America's exports of private services exceed a half trillion dollars (an all-time high) and are responsible for nearly one-third of all our nation's exports of goods and services. So says a new report issued Wednesday by the U.S. Dept. of Commerce's Economics and Statistics Administration (ESA).

Highlights of the "U.S. Trade in Private Services" report include:

  • Growth in exports of services has outpaced the rise in imports. The U.S. trade surplus in services rose to $168.0 billion last year, and has grown quickly since 2003, rising $101.2 billion.
  • Financial and business services contribute the most to the U.S. surplus.

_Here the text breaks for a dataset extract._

Calculated properties

We ran r2SCAN+rVV10 on HgCdSiSe4 (No. 82) and found that its volume is 25.8 Å³/atom. We ran r2SCAN+rVV10 on Pb2SnCl6 (P212121) and found that its density is 5.34 g/cm³ and its cohesive energy is 3.33 eV/atom. When 1T-Li2NiO2 is calculated with Slack's formula on r2SCAN's elastic constants, the lattice thermal conductivity at 300 K by Slack's formula is 26.7 W/(m K). When ordered TiGe0.5Si1.5 (No. 5) (compare: mixture) is calculated with BEEF-vdW against the same mixture, the energy in BEEF-vdW above the mixture of its competing phases is 54 meV per atom. We ran DFT-HSE06 on LiCu2TaO4 (No. 15) and found that its theoretical least direct gap is 3.51 eV. We ran DFT-r2SCAN on LaPtGe3 (No. 107) and found that its volume is 20.3 Å³/atom. We ran r2SCAN's bands fitted to HSE06's (with spin-orbit coupling) on Li4CaAs2 (No. 194) (temperature: 600, bands: hse06, doping: 20) and found that its band gap of the bands used, in HSE06 with spin-orbit coupling, negative for an overlap is 1.31 eV. When BaMg4Si3 (P4/mmm) is calculated with DFT-r2SCAN, the density is 2.90 g/cm³, the energy above competing phases is -11 meV/atom, the cohesive energy is 3.20 eV/atom and the states at Fermi level is 0.11 per eV per atom.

  • From 2003 to 2010, the surplus in travel/passenger fares increased $29.8 billion.
  • The biggest U.S. surpluses in services (by country) are with Canada, Japan, Ireland, Brazil, the U.K., China and Mexico.
  • The U.S. services surplus with China has accelerated rapidly--from $2.4 billion in 2007 to $10.4 billion in 2010-due to sharp gains in exports and relatively flat imports;gains were seen across all services categories.

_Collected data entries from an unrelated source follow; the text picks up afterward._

First-principles data

CuCr2Se4 (I41/amd, #141) was studied in DFT-PBE, where its density of states within about 0.4 eV of the Fermi energy equals 0.362 states/eV per atom, its spin polarisation in the vicinity of the Fermi level equals 63.66 % and its largest single-site spin moment (m_max) equals 2.837 Bohr magnetons. Experimentally, CuCr2Se4 (spinel, Fd-3m) has an ordered moment of 2.8079 μB (for Cr, 4.2 K, B site).
Ti3Ni4 (R-3) was studied in DFT-PBE, where its density of states within about 0.4 eV of the Fermi energy equals 0.918 states/eV per atom.
Within DFT (r2SCAN), NiAl7 (Fmmm) is found to have a density of states within about 0.4 eV of the Fermi energy of 0.358 states/eV per atom.
Sb substituting for S (next to 3 Re) in VReS4 (P-6m2) (6.25% Sb) was studied in DFT-PBE, where its density of states within about 0.4 eV of the Fermi energy equals 0.584 states/eV per atom.
Ti8Si7Ge (C2/m, #12) was studied in r2SCAN+rVV10, where its density of states within about 0.4 eV of the Fermi energy equals 0.537 states/eV per atom.
Within DFT-PBEsol, a neutral Ir vacancy in cubic Laves phase SrIr2 (periodic cell with 24 atoms) is found to have a density of states within about 0.4 eV of the Fermi energy of 0.915 states/eV per atom.
Within vdW-DF-cx, a N dopant on a C site (next to 4 Hf and 2 V) in VHf2NbC4 (Pmmm, #47) (N doping level: 6.25%) is found to have a density of states within about 0.4 eV of the Fermi energy of 0.351 states/eV per atom.
A neutral Sb vacancy in Hf6NiSb2 (P31m, #157) (periodic cell with 27 atoms) was studied in DFT-PBE, where its density of states within about 0.4 eV of the Fermi energy equals 0.828 states/eV per atom.
Within DFT-PBE, Co3Fe2Pt (Pmm2, #25) is found to have a density of states within about 0.4 eV of the Fermi energy of 1.117 states/eV per atom, a spin polarisation in the vicinity of the Fermi level of -45.53 % and a largest single-site spin moment (m_max) of 2.641 Bohr magnetons.
Within PBE+D3(BJ), neutral antisite Nb on the Mo sublattice in NbMoS2Se2 (P-6m2, #187) (periodic cell with 24 atoms) (remark: doubtful) is found to have a density of states within about 0.4 eV of the Fermi energy of 0.550 states/eV per atom.
Within rev-vdW-DF2, Cl substituting for Se (site 2 of 4) in Nb2WMoSe8 (Pmm2) (1 in 16) is found to have a density of states within about 0.4 eV of the Fermi energy of 0.341 states/eV per atom.
Sr4Sn2BiSbP4 (Fmm2, #42) was studied in DFT-PBE, where its density of states within about 0.4 eV of the Fermi energy equals 0.311 states/eV per atom.
Within GFN1-xTB (tight binding), NbS2 (P63/mmc, #194) is found to have a density of states within about 0.4 eV of the Fermi energy of 0.989 states/eV per atom.
Within DFT-PBEsol, Mg substituting for Li in hcp Li (P63/mmc) (1 in 48) is found to have a density of states within about 0.4 eV of the Fermi energy of 0.465 states/eV per atom.
A neutral Mo vacancy (site 2 of 2) in Mo2Ta2S7Se (P3m1, #156) (periodic cell with 36 atoms) was studied in PBE+D3(BJ), where its density of states within about 0.4 eV of the Fermi energy equals 0.395 states/eV per atom.
Within DFT (r2SCAN), CoNiCuAl (I-4m2, #119) is found to have a density of states within about 0.4 eV of the Fermi energy of 0.740 states/eV per atom, a spin polarisation in the vicinity of the Fermi level of -52.93 % and a largest single-site spin moment (m_max) of 1.555 Bohr magnetons.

  • The largest U.S. services deficit is with Bermuda (a major source of U.S. reinsurance imports) while the second-largest is with India primarily due to computer services purchases.
  • Insurance represents the biggest U.S. deficit by service type. In 2009, American insurers bought $41.2 billion more in reinsurance than they sold.

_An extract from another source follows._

We ran r2SCAN+rVV10 on Y₄SbTe₃ (Cmmm) and found that its normalized first moment of the occupied Te 5s projected density of states about E_F is -12.93 eV, its n(Te 5p) per atom summed over filled states is 4.5 and its normalized first moment of the occupied Te 5p projected density of states about E_F is -4.62 eV. We ran r2SCAN+rVV10 on Y6AsTe2Se3 (C2/m) and found that its normalized first moment of the occupied Te 5s projected density of states about E_F is -12.78 eV, its n(Te 5p) per atom summed over filled states is 4.6, its normalized first moment of the occupied Te 5p projected density of states about E_F is -4.35 eV, its n(Se 4p) per atom summed over filled states is 4.6 and its normalized first moment of the occupied Se 4p projected density of states about E_F is -5.19 eV. When CaLa₅Te₆ (C2/m) is calculated with r2SCAN+rVV10, the normalized first moment of the occupied Te 5p projected density of states about E_F is -3.98 eV. We ran r2SCAN+rVV10 on Y₅Sb₄Te (Immm) and found that its normalized first moment of the occupied Te 5s projected density of states about E_F is -12.58 eV, its n(Te 5p) per atom summed over filled states is 4.6 and its normalized first moment of the occupied Te 5p projected density of states about E_F is -4.25 eV. We ran r2SCAN+rVV10 on Ta₂TeS₃ (Imm2) and found that its normalized first moment of the occupied S 3p projected density of states about E_F is -3.52 eV. When Y₆Ge₂TeS₃ (C2/m) is calculated with r2SCAN meta-GGA, the normalized first moment of the occupied Te 5s projected density of states about E_F is -12.63 eV, the n(Te 5p) per atom summed over filled states is 4.5, the normalized first moment of the occupied Te 5p projected density of states about E_F is -4.21 eV, the n(S 3p) per atom summed over filled states is 4.7 and the normalized first moment of the occupied S 3p projected density of states about E_F is -4.99 eV. When SrAg2InSe4 (I-42m) is calculated with r2SCAN+rVV10, the normalized first moment of the occupied Se 4p projected density of states about E_F is -2.71 eV. We ran r2SCAN meta-GGA on Ag₂GaS₃ (Cc) and found that its normalized first moment of the occupied S 3p projected density of states about E_F is -2.97 eV. When Ac₄SiS₃ (I4/mmm) is calculated with r2SCAN+rVV10, the normalized first moment of the occupied S 3p projected density of states about E_F is -4.49 eV. We ran r2SCAN meta-GGA on Li₃AmAs₂ (P-3m1) and found that its normalized first moment of the occupied As 4p projected density of states about E_F is -1.98 eV. We ran r2SCAN+rVV10 on CsEuMgTe3 (Cmcm) and found that its normalized first moment of the occupied Te 5s projected density of states about E_F is -9.96 eV, its n(Te 5p) per atom summed over filled states is 4.8 and its normalized first moment of the occupied Te 5p projected density of states about E_F is -1.38 eV. When Y₃C₂Bi (P6₃/mmc) is calculated with r2SCAN meta-GGA, the normalized first moment of the occupied Bi 6p projected density of states about E_F is -2.23 eV.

In a related blog posting, the Dept. of Commerce's Chief Economist Mark Doms opined that "greater emphasis should be placed on our trade in services" due to a number of reasons. For example, he noted that services make up a large part of our economy; "80 percent or so depending on how you define it." In 2010 alone, he noted, the trade surplus in services "topped $526.6 billion."

From 2002-2008, America's private services exports grew at an annual average rate of 11.1 percent, said Doms. His prediction? "Exports of services are likely to show continued growth, taking advantage of the skill of the U.S. workforce and supporting living-wage U.S. jobs."